On October 16, 1978, the appellants entered into a written option with appellee Robinson, granting appellee the right to purchase 80 acres of land in Howard County for the sum of $125,000.00. The option was irrevocable for a period of three months from date, and would remain in force thereafter for an additional nine months, unless earlier terminated by the appellants by ten days written notice. In January, 1979, appellants orally informed the appellee they were revoking the option. On February 28, 1979, the appellee served on appellants by certified mail an acceptance of the offer, and in March the attorney for appellee informed the sellers an F. H. A. loan commitment had been obtained and requested an abstract of title certified to date as provided by the option.
The sellers learned the loan commitment was for $75,000.00 and that appellee was proposing to assume the sellers' existing Federal Land Bank mortgage debt, but on May 11, 1979, the appellee obtained a commitment from the Federal Land Bank for a loan for most of the remaining purchase price not covered by the F. H. A. loan, and the sellers were to be released from the existing Federal Land Bank mortgage. The appellee proposed to pay out of his own funds the small amount not covered by the two loans.
Appellants declined to furnish an abstract of title, and appellee filed suit on April 11, 1979, for specific performance and for damages resulting from sellers' refusal to perform. Appellants duly answered the complaint.

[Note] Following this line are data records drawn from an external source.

Relaxed structures from a DFT study of an adlayer of CH3 on Si-terminated NbSi2(10-12)

They can include metastable forms and reference structures, such as a clean host or a free molecule. Learned potentials proposed many of the starting structures, and made any amorphous part.

A slab (CH3Nb27Si60), relaxed in rev-vdW-DF2 with the first 45 atoms held:
91
Lattice="14.3393 0 0 -4.658 10.7008 0 0 0 25" pbc="T T F"
Si 10.837 1.617 6
Si 6.56 2.243 6.037
Si -0.275 5.184 6
Si 9.787 5.81 6.037
Si 2.952 8.751 6
Si -1.325 9.377 6.037
Si 13.782 0.504 6.487
Si 2.67 4.071 6.487
Si 5.897 7.638 6.487
Nb 8.364 0.541 6.881
Si 4.105 1.081 6.863
Nb 11.592 4.108 6.881
Si 7.332 4.648 6.863
Nb 0.479 7.674 6.881
Si 10.559 8.215 6.863
Nb 0.284 2.986 7.313
Nb 3.511 6.553 7.313
Nb 6.738 10.12 7.313
Nb 1.702 0.082 7.744
Nb 4.929 3.648 7.744
Nb 8.156 7.215 7.744
Si 9.119 3.031 7.763
Si -1.993 6.598 7.763
Si 1.234 10.165 7.763
Si 12.238 1.901 8.138
Si 1.126 5.468 8.138
Si 4.353 9.035 8.138
Si 6.803 2.023 8.588
Si 2.526 2.649 8.626
Si 10.03 5.59 8.588
Si 5.753 6.216 8.626
Si -1.082 9.157 8.588
Si 8.981 9.783 8.626
Si 9.748 0.911 9.076
Si -1.364 4.478 9.076
Si 1.863 8.045 9.076
Nb 4.331 0.947 9.47
Si 0.071 1.487 9.451
Nb 7.558 4.514 9.47
Si 3.298 5.054 9.451
Nb 10.785 8.081 9.47
Si 6.525 8.621 9.451
Nb 10.589 3.393 9.901
Nb -0.523 6.96 9.901
Nb 2.704 10.526 9.901
Nb 12.01 0.491 10.301
Si 5.085 3.428 10.32
Nb 0.893 4.059 10.306
Si 8.311 6.992 10.332
Nb 4.122 7.628 10.309
Si -2.785 10.571 10.315
Si 8.221 2.304 10.709
Si 11.45 5.872 10.71
Si 0.336 9.437 10.711
Si 2.729 2.432 11.248
Si 12.831 3.067 11.17
Si 5.956 5.997 11.24
Si 1.726 6.64 11.179
Si 4.946 10.209 11.184
Si 9.168 9.561 11.287
Si 5.711 1.336 11.709
Si 8.939 4.903 11.703
Si -2.2 8.46 11.763
Nb 0.303 1.397 12.023
Nb 3.539 4.951 12.033
Nb 6.75 8.519 12.031
Si 10.455 1.899 12.215
Si -0.622 5.447 12.179
Si 2.581 9.035 12.211
Nb 3.368 0.206 12.401
Nb 6.585 3.777 12.402
Nb 9.812 7.331 12.425
Si 12.248 0.235 12.928
Nb 7.966 0.89 12.866
Si 1.173 3.79 12.949
Nb 11.196 4.442 12.861
Si 4.382 7.357 12.949
Nb 0.084 8.017 12.866
Si 4.191 2.638 13.208
Si 7.399 6.208 13.211
Si -3.664 9.86 13.207
Si 12.835 2.617 13.571
Si 8.918 3.3 13.598
Si 1.701 6.163 13.576
Si -2.119 6.756 13.577
Si 4.897 9.716 13.579
Si 1.033 10.428 13.589
H 9.515 7.879 14.6
C 10.014 8.883 14.726
H 9.224 9.495 15.191
H -3.505 8.716 15.439

A slab (CH3Nb27Si60), relaxed in rev-vdW-DF2 with the first 45 atoms held:
91
Lattice="14.3393 0 0 -4.658 10.7008 0 0 0 25" pbc="T T F"
Si 10.837 1.617 6
Si 6.56 2.243 6.037
Si -0.275 5.184 6
Si 9.787 5.81 6.037
Si 2.952 8.751 6
Si -1.325 9.377 6.037
Si 13.782 0.504 6.487
Si 2.67 4.071 6.487
Si 5.897 7.638 6.487
Nb 8.364 0.541 6.881
Si 4.105 1.081 6.863
Nb 11.592 4.108 6.881
Si 7.332 4.648 6.863
Nb 0.479 7.674 6.881
Si 10.559 8.215 6.863
Nb 0.284 2.986 7.313
Nb 3.511 6.553 7.313
Nb 6.738 10.12 7.313
Nb 1.702 0.082 7.744
Nb 4.929 3.648 7.744
Nb 8.156 7.215 7.744
Si 9.119 3.031 7.763
Si -1.993 6.598 7.763
Si 1.234 10.165 7.763
Si 12.238 1.901 8.138
Si 1.126 5.468 8.138
Si 4.353 9.035 8.138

After trial the court issued a memorandum opinion finding the appellee had properly accepted the option, that appellants had not given a ten day written notice of intention to terminate the option, the buyer had made proper demand for the abstract and appellants had failed to tender the abstract. The court ordered specific performance, and awarded appellee $2,360.00 damages on his testimony estimating damages allegedly sustained by him because of appellants' failure to close the sale. The alleged damages concerned hay crops from the land and anticipated broiler production.

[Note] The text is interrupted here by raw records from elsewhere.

N -6.396 -7.576 -1.666
N -2.507 -7.56 -1.706
N 2.5 -7.56 -1.708
N 6.385 -7.575 -1.665
N -1.982 -4.824 -1.685
N 1.973 -4.825 -1.686
Si -2.8 -7.416 0
Si 2.79 -7.417 -0.001

One interstitial Zn atom (N32O16Si32Zn, charge -1, atomic moments summing to 0.5 μB), relaxed in r2SCAN:
81
Lattice="8.8849 -5.5014 0 -8.8849 -5.5014 0 0 -5.5014 -9.7122" pbc="T T T"
O -4.443 -12.638 -9.498
O 4.434 -12.636 -9.497
O -0.004 -9.889 -9.498
O -0.004 -15.549 -9.437
N -2.488 -14.443 -8.969
N 2.479 -14.443 -8.969
Zn -0.004 -13.045 -9.017
N -6.893 -11.697 -8.956
N 6.885 -11.696 -8.956
N -2.495 -8.934 -8.964
N 2.485 -8.935 -8.964
N -2.011 -11.651 -8.931
N 2.002 -11.651 -8.932
Si -6.033 -9.069 -7.288
Si -2.864 -9.113 -7.29
Si 2.854 -9.114 -7.29
Si 6.024 -9.068 -7.288
Si -1.587 -6.345 -7.297
Si 1.577 -6.345 -7.297
Si -1.318 -11.883 -7.201
Si 1.308 -11.884 -7.202
O -4.455 -9.384 -7.053
O 4.445 -9.383 -7.053
O -0.005 -6.662 -7.089
N -2.433 -13.088 -6.538
N 2.424 -13.088 -6.538
N -6.941 -10.336 -6.543
N -1.917 -10.323 -6.547
N 1.908 -10.325 -6.547
N 6.931 -10.335 -6.543
N -2.496 -7.588 -6.541
N 2.485 -7.588 -6.541
O -0.005 -11.944 -6.102
Si -1.541 -10.178 -4.876
Si 1.532 -10.179 -4.876
Si -6.053 -7.421 -4.882
Si -2.889 -7.443 -4.878
Si 2.88 -7.444 -4.878
Si 6.044 -7.42 -4.882
Si -1.583 -4.684 -4.872
Si 1.575 -4.685 -4.872
O -4.467 -7.129 -4.663
O 4.458 -7.13 -4.663
O -0.004 -4.4 -4.622
O -0.004 -9.76 -4.512
N -1.981 -11.663 -4.09
N 1.972 -11.664 -4.09
N -6.413 -8.932 -4.109
N -2.506 -8.94 -4.116
N 2.497 -8.941 -4.115
N 6.405 -8.932 -4.108
N -1.99 -6.184 -4.117
N 1.981 -6.185 -4.117
Si -1.591 -6.329 -2.453
Si 1.581 -6.329 -2.453
Si -2.873 -9.079 -2.447
Si 2.864 -9.08 -2.446
Si -7.312 -6.326 -2.442
Si 7.303 -6.325 -2.441
Si -2.868 -3.577 -2.442
Si 2.859 -3.578 -2.442
O -0.005 -6.627 -2.276
O -0.005 -12.147 -2.203
O -4.45 -9.397 -2.201
O 4.441 -9.397 -2.201
N -1.958 -10.321 -1.676
N 1.949 -10.323 -1.675
N -6.403 -7.576 -1.68
N -2.503 -7.569 -1.686
N 2.494 -7.569 -1.686
N 6.393 -7.575 -1.68
N -1.956 -4.825 -1.684
N 1.947 -4.825 -1.685
Si -2.863 -7.413 0
Si 2.855 -7.413 -0.001
Si -7.293 -4.71 -0.007
Si -1.595 -4.685 -0.002
Si 1.586 -4.686 -0.002
Si 7.285 -4.709 -0.007
Si -2.882 -1.943 -0.011
Si 2.873 -1.944 -0.012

Appellants assert three points for reversal, (1) the court erred in granting appellee relief because of appellee's repudiation and anticipated breach of the option agreement, (2) the option was null and void, and (3) there was insufficient evidence to support an award of damages.
The evidence is undisputed that appellee timely accepted the option and the appellants' only valid objection to complying with the contract was eliminated when it developed the Federal Land Bank would make a loan for the additional funds needed for closing, and appellants would be released from the existing mortgage.
The court correctly granted specific performance, and we find no merit in appellants' argument that appellee was required to tender payment upon acceptance or exercise of the option. Newberry v. McClaren, 264 Ark. 735, 575 S.W.2d 438 (1979). The agreement made no requirement of tender of the purchase price at time of acceptance of the option. The evidence shows appellee had tentative arrangements for the necessary funds to close, but final arrangements could not be made absent the abstract to be furnished by appellants.
However, as to the judgment for damages awarded appellee, the record reflects the only evidence to support a judgment for damages was the testimony of appellee giving his estimates of what his losses were in not obtaining possession of the lands. Such testimony, however, did not embrace evidence of the interest expense that appellee would have incurred had the sale been closed, and the evidence is otherwise highly speculative and conjectural. We conclude the evidence is not of such a substantial nature as is required to support the judgment. Marathon Oil Company v. Sowell, 191 Ark. 865, 88 S.W.2d 82 (1935).
The decree of the court is modified to delete the award of damages, and affirmed as modified.